GENEVA - United Nations High Commissioner for Human Rights Navi Pillay said on Tuesday there should be no immunity from prosecution for torture of terror suspects in a U.S. probe of alleged CIA prisoner abuse cases.
  • The next step would involve criminal liability for anyone who broke the law, Navi Pillay said in a statement calling for greater transparency about "secret places of detention and what went on in them".
  • "I hope there is a swift examination of the various allegations of abuse made by former and current detainees in Guantanamo and other U.S.-run prisoners and if they are verified, that the next steps will involve accountability for anyone who has violated the law," she said.
  • On Monday, U.S. Attorney General Eric Holder named a special prosecutor to probe CIA prisoner abuse cases.
  • The move came after the Justice Department's ethics watchdog recommended considering prosecution of Central Intelligence Agency employees or contractors for harsh interrogations in Iraq and Afghanistan that went beyond approved limits.
  • Pillay, a former U.N. war crimes judge, said that the use of secret places of detention must be curbed and she called for the release of the names of detainees currently being held there.
  • "Secrecy has been a major part of the problem with this type of detention regime," she said. "When guards and interrogators think they are safe from outside scrutiny, and legal safeguards are circumvented, laws become all too easy to ignore."
  • Former officials of the George W. Bush administration, including Vice President Dick Cheney, have denied that torture was used and defended their interrogation practices as legal.
  • Pillay reiterated her support for U.S. President Barack Obama's commitment to close the U.S. detention centre in Guantanamo Bay, Cuba, by 2010.
  • She also urged his administration to urgently review the status of detainees at the Bagram facility in Afghanistan.
  • She welcomed the recent release from Guantanamo of an Afghan youth, Mohammed Jawad, saying that the U.S. justice system had "finally delivered justice".
  • Jawad, accused of war crimes for throwing a grenade that wounded two U.S. soldiers in 2002, was one of the youngest detainees to be held in Guantanamo.
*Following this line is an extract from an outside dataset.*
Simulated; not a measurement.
{"series": "HfO2, in a cell of 32 formula units, as a film at +2% strain", "what_changes": "the film's plane", "about": "These values are gathered from the members' own records, and the series may have further members that aren't given here. A pair of members is compared in the methods that have both. The methods disagree on it if two put it in opposite orders, each by more than any stated margin, and it's otherwise too close to tell if one is within that margin. Signs are counted likewise. A percentage is null where the mean size is within the margin. Agreement between methods doesn't show that they're right.", "quantities": [{"quantity": "the monoclinic (P2₁/c) phase's energy over that of the polar phase in the film's named orientation, in meV per formula unit", "methods_and_checks": ["DFT, from structures that the learned potential PET-MAD proposed. Each semilocal functional has its own relaxations, and any other method is a single point on those of r²SCAN+rVV10. A film is a bulk cell, strained from its own composition's stress-free polar phase. This phase takes its lowest orientation on that plane, while the polar one that it's set against isn't turned. The nearest checks against measurements follow, for r²SCAN+rVV10. The tetragonal phase's energy over the monoclinic's at 0 K, against the heats of that change in hot HfO2 and ZrO2: 28% too high on 2 values (mark 30%); the change is 98% off. This missed our marks. Whether the dopants with which one lab found a high remanent polarisation (Y, La, Sr, Ba, Nd, Sm and Er) favour polar over monoclinic HfO2, at 6.25%, more than those with a low one (Al, Ga, In, Mg, Co and Ni): 42 of 42 pairs go the right way. This met our marks. The order within either group wasn't tested. Which way HfO2's phases move with more Y, Sr, Ba, Mg or Ce, against experiment: 5 of 6 go the right way. This met our marks. The wrong one is Mg's."], "members": [{"member": "(001)", "r²SCAN+rVV10": -77.5, "r²SCAN": -95.2, "PBEsol": -92.9, "LDA": -82.9, "HSE06": -94.9, "RPA@r²SCAN": -79.7}, {"member": "(111)", "r²SCAN+rVV10": -14.7, "r²SCAN": -18.3, "PBEsol": -21.4, "LDA": -17.5, "HSE06": -2.8}, {"member": "(011)", "r²SCAN+rVV10": 27.6, "r²SCAN": 31.1, "PBEsol": 21.8, "LDA": 21.4, "HSE06": 51.0}, {"member": "(101)", "r²SCAN+rVV10": 19.0, "r²SCAN": 14.8, "PBEsol": 12.8, "LDA": 18.9, "HSE06": 39.4}], "agreement": {"margin": 2.0, "all methods": {"on_each_member's_sign": {"agree": 4, "disagree": 0}, "on_each_pair's_order": {"agree": 6, "disagree": 0}}, "r²SCAN against r²SCAN+rVV10": {"on_each_member's_sign": {"agree": 4, "disagree": 0}, "on_each_pair's_order": {"agree": 6, "disagree": 0}, "mean_difference": -5.5, "mean_absolute_difference_as_percent_of_the_mean_size": 20.9, "mean_absolute_difference_in_changes_between_members_as_percent_of_their_mean_size": 18.4}, "PBEsol against r²SCAN+rVV10": {"on_each_member's_sign": {"agree": 4, "disagree": 0}, "on_each_pair's_order": {"agree": 6, "disagree": 0}, "mean_difference": -8.53, "mean_absolute_difference_as_percent_of_the_mean_size": 24.6, "mean_absolute_difference_in_changes_between_members_as_percent_of_their_mean_size": 8.4}, "LDA against r²SCAN+rVV10": {"on_each_member's_sign": {"agree": 4, "disagree": 0}, "on_each_pair's_order": {"agree": 6, "disagree": 0}, "mean_difference": -3.63, "mean_absolute_difference_as_percent_of_the_mean_size": 10.4, "mean_absolute_difference_in_changes_between_members_as_percent_of_their_mean_size": 6.0}, "HSE06 against r²SCAN+rVV10": {"on_each_member's_sign": {"agree": 4, "disagree": 0}, "on_each_pair's_order": {"agree": 6, "disagree": 0}, "mean_difference": 9.57, "mean_absolute_difference_as_percent_of_the_mean_size": 52.7, "mean_absolute_difference_in_changes_between_members_as_percent_of_their_mean_size": 37.5}}}, {"quantity": "the tetragonal (P4₂/nmc) phase's energy over that of the polar phase in the film's named orientation, in meV per formula unit", "methods_and_checks": ["DFT, from structures that the learned potential PET-MAD proposed. Each semilocal functional has its own relaxations, and any other method is a single point on those of r²SCAN+rVV10. A film is a bulk cell, strained from its own composition's stress-free polar phase. This phase takes its lowest orientation on that plane, while the polar one that it's set against isn't turned. The nearest checks against measurements follow, for r²SCAN+rVV10. The tetragonal phase's energy over the monoclinic's at 0 K, against the heats of that change in hot HfO2 and ZrO2: 28% too high on 2 values (mark 30%); the change is 98% off. This missed our marks. Whether the dopants with which one lab found a high remanent polarisation (Y, La, Sr, Ba, Nd, Sm and Er) favour polar over monoclinic HfO2, at 6.25%, more than those with a low one (Al, Ga, In, Mg, Co and Ni): 42 of 42 pairs go the right way. This met our marks. The order within either group wasn't tested. Which way HfO2's phases move with more Y, Sr, Ba, Mg or Ce, against experiment: 5 of 6 go the right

In July, a U.S. judge threw out his confession because it had been obtained through abuse.
  • He said on Tuesday after his return home that he had been abused and humiliated during six years of custody.
  • His lawyers argue that he was about 12 when he was arrested in 2002 but the Pentagon disputes that and has said bone scans indicated he had turned 18 when he was sent to Guantanamo.
  • "In Jawad's case and those of other people held in detention for unacceptably long periods, without any charges being proven, or who were tortured or otherwise treated unlawfully, compensation and other remedies are essential," Pillay said.